Giving Compass' Take:

· Alana Dunagan discusses the most important point in Senator Lamar Alexander's three-part proposal to reauthorize the Higher Education Act– hold programs accountable for student loan repayments. 

· What are the other two parts of Senator Lamar Alexander's three-part proposal? 

· Here's more on accountability and the Higher Education Act


In a recent New York Times op-ed, Senator Lamar Alexander (R-Tenn.) outlined his three-part proposal for reauthorizing the Higher Education Act (HEA): simplify the FAFSA, restructure and streamline student loan repayment, and hold programs accountable for student loan defaults.

Holding programs accountable for student loan repayments is, arguably, the most critical part of Sen. Alexander’s proposal. Although federal spending on higher education has expanded access, it has also had an unintended effect.

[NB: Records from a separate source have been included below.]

Calculated properties

- gas-phase dissociative ionization e⁻ + SiMe3(iBu) → SiMe3 + iBu⁺ (rearranged) + 2 e⁻: r2SCAN-D4//ωB97X-D3(BJ) (remark: not checked against measurements) thermochemical threshold energy at 0 K 9.90 eV
- gas-phase dissociative electron attachment e⁻ + iPrNH2 → NHiPr⁻ + H, parent molecule: isopropylamine: PBE0-D3(BJ)//ωB97X-D3(BJ) (remark: not checked against measurements) thermochemical threshold energy at 0 K 3.50 eV
- the gas-phase dissociative ionization e⁻ + SeH(NMe2) → Se(NMe2) + H⁺ + 2 e⁻: ωB97M-V//ωB97X-D3(BJ) (remark: not checked against measurements) thermochemical threshold energy at 0 K 16.17 eV
- gas-phase dissociative ionization e⁻ + Ir(CNMe) → Ir⁺ + CNMe + 2 e⁻, CNMe: methyl isocyanide: B2GP-PLYP-D3(BJ)//ωB97X-D3(BJ) (remark: not checked against measurements; a ground state's spin is unsure) thermochemical threshold energy at 0 K 11.78 eV
- SrBr⁻ formation by electron attachment to gas-phase SrBr2 with loss of a neutral bromine atom: CCSD(T)//ωB97X-D3(BJ) (remark: not checked against measurements) thermochemical threshold energy at 0 K 2.99 eV
- gas-phase dissociative electron attachment e⁻ + AlH2(nPr) → AlH(nPr) + H⁻: ωB97M-V//ωB97X-D3(BJ) (remark: not checked against measurements) thermochemical threshold energy at 0 K 2.89 eV
- gas-phase dissociative electron attachment e⁻ + Ge(OH)(hfac) → Ge(hfac) + OH⁻, hfac: hexafluoroacetylacetonato: B2GP-PLYP-D3(BJ)//ωB97X-D3(BJ) (remark: not checked against measurements) thermochemical threshold energy at 0 K 2.12 eV
- gas-phase ion-pair formation e⁻ + SnCpCl3 → SnCpCl2⁺ + Cl⁻ + e⁻: ωB97M-V//ωB97X-D3(BJ) (remark: not checked against measurements) thermochemical threshold energy at 0 K 7.44 eV
- the gas-phase dissociative ionization e⁻ + Mo(iPrCp)2H → Mo(iPrCp)2⁺ + H + 2 e⁻: ωB97M-V//ωB97X-D3(BJ) (remark: not checked against measurements) thermochemical threshold energy at 0 K 8.24 eV
- gas-phase dissociative electron attachment e⁻ + Hf(NH2)2(NMe2) → Hf(NH2)2 + NMe2⁻: PBE0-D3(BJ)//ωB97X-D3(BJ) (remark: not checked against measurements; the spin-orbit correction may lower a closed shell slightly too much) thermochemical threshold energy at 0 K 3.46 eV
- the gas-phase dissociative ionization e⁻ + Si(OMe)2(OiPr) → Si(OMe)2⁺ + OiPr + 2 e⁻: B2GP-PLYP-D3(BJ)//ωB97X-D3(BJ) (remark: not checked against measurements) thermochemical threshold energy at 0 K 11.37 eV
- CdBr⁻ formation by electron attachment to gas-phase CdBr2 with loss of a neutral bromine atom: CCSD(T)//ωB97X-D3(BJ) (remark: not checked against measurements) thermochemical threshold energy at 0 K 0.95 eV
Computed values

With GGA-PBEsol, we obtain for body-centered cubic Li (pressure: 1 GPa) a cell parameter a of 3.352 angstrom, a mass density of 0.612 g cm⁻³, an average nearest-neighbour interatomic distance of 2.903 angstrom, a minimum first-shell coordination distance d_min of Li of 2.903 angstrom, a longest Li–X distance (X = first-shell neighbor) of 2.903 angstrom and a relative change in volume ΔV/V0 of -6.383 %. Experimentally, Li (Im-3m) at ambient pressure has a = 3.491 Å. Experimentally, Li (bcc, Im-3m) at ambient pressure has a density of 0.53 g/cm³ (293 K). With LDA (VWN), we obtain for CsCl-type AlRh a N(E) within ~0.4 eV of EF of 0.287 states/eV per atom. Calculations on NbZr2CN2 in P3m1 with r²SCAN yield a formation energy from the elements of -1.49 eV/atom. Calculations on GaSc2N3 in Immm with GGA-PBEsol yield a minimum optical phonon frequency ω_min at the Γ point (imaginary modes negative) of 93.79 cm-1. Calculations on cubic GaN with PBEsol on HSE06 bands with spin–orbit coupling yield an isotropically averaged electron mobility μe at 300 K of 1850 cm² V⁻¹ s⁻¹ and a hole mobility at 300 K averaged over x, y and z of 87.19 cm² V⁻¹ s⁻¹. In the lab, GaN (F-43m) shows an electron mobility of 760 cm²/(V s) (β, 300 K, Hall mobility, relatively pure samples) and a hole mobility of 350 cm²/(V s) (zincblende). With GGA-PBEsol, we obtain for chalcopyrite GaAgTe2 an isotropic shear modulus μ (Hill approximation) of 18.12 GPa, an E_VRH of 48.41 GPa, a C11 of 65.70 GPa, a C12 of 41.68 GPa, a C13 of 41.49 GPa and a C33 of 61.97 GPa. Calculations on fcc Ca in Fm-3m (at 3 GPa) with GGA-PBEsol yield a VRH Poisson's ratio of 0.358, a vL (polycrystal) of 4.441 km s⁻¹, a S-wave velocity of the polycrystalline material of 2.089 km s⁻¹ and a θD from the mean sound velocity of 213.3 K. Experimentally, Ca (Fm-3m) at ambient pressure has a Poisson's ratio of 0.3 (polycrystal, 298 K) and a transverse speed of sound of 2.49 km/s. Experimentally, Ca (fcc, Fm-3m) at ambient pressure has a Debye temperature of 230 K (298 K, calorimetric). Experimentally, Ca (α (Cu type, fcc), Fm-3m) at ambient pressure has a longitudinal speed of sound of 4180 m/s. Calculations on VWSi4 in P4/mmm with GGA-PBE yield a formation energy from the elements of -0.38 eV/atom.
Calculated properties

[EAM (force field)] Ni2AgCu2 intermetallic [I4mm]: Hill shear modulus = 37.06 GPa, E_Hill = 100.4 GPa, c11 = 170.1 GPa, c12 = 60.07 GPa, c13 = 106.3 GPa, c33 = 161.1 GPa
[PET-OMAD-S (machine-learned potential)] Zn6MgSe5Te2 [R3m]: Hill shear modulus = 23.06 GPa, E_Hill = 60.56 GPa, c11 = 89.04 GPa, c12 = 37.78 GPa, c13 = 32.73 GPa, c33 = 102.7 GPa
[MACE-MPA-0 (machine-learned potential)] CuInSiTe4 [I-4]: Hill shear modulus = 14.17 GPa, E_Hill = 36.28 GPa, c11 = 38.39 GPa, c12 = 16.56 GPa, c13 = 24.42 GPa, c33 = 43.82 GPa
[DFT-r2SCAN] ZrBa2O2Se2 [I4/mmm], at the lattice parameters of Sr2ZrO2Se2: Hill shear modulus = 53.35 GPa, E_Hill = 137.3 GPa, c11 = 228.9 GPa, c12 = 121.7 GPa, c13 = 40.32 GPa
[PET-OMat-S (machine-learned potential)] Ti3Co2PdSi3 [Cm]: Hill shear modulus = 54.18 GPa, E_Hill = 143.8 GPa, Poisson's ratio (Voigt–Reuss–Hill average) = 0.327, longitudinal sound velocity vl (polycrystalline) = 6.135 km s⁻¹, isotropic aggregate VS = 3.112 km s⁻¹, elastic Debye temperature θD = 421.9 K
[PET-OMAD-S (machine-learned potential)] Sr2InAg4Ga3 intermetallic [P-4m2]: Hill shear modulus = 19.39 GPa, E_Hill = 52.51 GPa, c11 = 85.55 GPa, c12 = 32.99 GPa, c13 = 56.80 GPa, c33 = 82.18 GPa
[PET-OMAD-S (machine-learned potential)] YPd2Al3 intermetallic [P6/mmm]: Hill shear modulus = 64.25 GPa, E_Hill = 161.6 GPa, c11 = 181.4 GPa, c12 = 61.96 GPa, c13 = 72.03 GPa, c33 = 237.0 GPa
[PET-OMat-S (machine-learned potential)] Cd2HgSSe2 [Imm2]: Hill shear modulus = 15.03 GPa, E_Hill = 40.62 GPa, Poisson's ratio (Voigt–Reuss–Hill average) = 0.351, longitudinal sound velocity vl (polycrystalline) = 3.336 km s⁻¹, isotropic aggregate VS = 1.597 km s⁻¹, elastic Debye temperature θD = 174.2 K
[SevenNet-0 (machine-learned potential)] CoAg2Cu intermetallic [P4/mmm]: Hill shear modulus = 26.42 GPa, E_Hill = 72.80 GPa, c11 = 168.1 GPa, c12 = 54.02 GPa, c13 = 83.86 GPa, c33 = 117.1 GPa
[PET-OMat-S (machine-learned potential)] Sc6IrCo [I4/mmm]: Hill shear modulus = 34.30 GPa, E_Hill = 88.34 GPa, c11 = 116.8 GPa, c12 = 59.23 GPa, c13 = 52.73 GPa, c33 = 78.36 GPa
[PET-OMat-S (machine-learned potential)] chromium titanium niobium nitride (Cr2TiNbN4) [Cm]: Hill shear modulus = 128.1 GPa, E_Hill = 324.1 GPa, Poisson's ratio (Voigt–Reuss–Hill average) = 0.265, longitudinal sound velocity vl (polycrystalline) = 7.832 km s⁻¹, isotropic aggregate VS = 4.431 km s⁻¹, elastic Debye temperature θD = 691.1 K
[DFT-r2SCAN] magnesium aluminum hafnium oxide (MgAl2HfO6) [R3]: Hill shear modulus = 112.5 GPa, E_Hill = 284.1 GPa, c11 = 399.4 GPa, c12 = 170.8 GPa, c13 = 98.77 GPa
[PET-OMat-S (machine-learned potential)] TaCr2CN2 [P3m1]: Hill shear modulus = 203.9 GPa, E_Hill = 504.2 GPa, c11 = 563.4 GPa, c12 = 166.9 GPa, c13 = 155.2 GPa, c33 = 819.6 GPa
[SevenNet-0 (machine-learned potential)] Ba4Co2AuZn [P-6m2]: Hill shear modulus = 2.88 GPa, E_Hill = 7.90 GPa, c11 = 13.72 GPa, c12 = 7.34 GPa, c13 = 7.55 GPa, c33 = 23.16 GPa
[MACE-MPA-0 (machine-learned potential)] IrCu4Al5 intermetallic [C2/m]: Hill shear modulus = 69.44 GPa, E_Hill = 177.2 GPa, Poisson's ratio (Voigt–Reuss–Hill average) = 0.276, longitudinal sound velocity vl (polycrystalline) = 5.773 km s⁻¹, isotropic aggregate VS = 3.211 km s⁻¹, elastic Debye temperature θD = 438.3 K
[EAM (force field)] PdCu4 intermetallic [Immm]: Hill shear modulus = 31.79 GPa, E_Hill = 88.08 GPa, Poisson's ratio (Voigt–Reuss–Hill average) = 0.385, longitudinal sound velocity vl (polycrystalline) = 4.223 km s⁻¹, isotropic aggregate VS = 1.825 km s⁻¹, elastic Debye temperature θD = 264.2 K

Federal funds are available on a pay-for-enrollment basis: schools receive government-subsidized tuition payments for each course in which a student enrolls, regardless of whether that student successfully completes the course, or whether that course helps them make progress toward a degree. The exclusive focus on enrollment means that federal funds are responsible for keeping programs with low course-completion and dismal graduation rates afloat.

Funding also is not tied directly to a program’s track record of placing students into good jobs, and inevitably, many students end up with debt that they struggle to repay—over a million new defaults every year.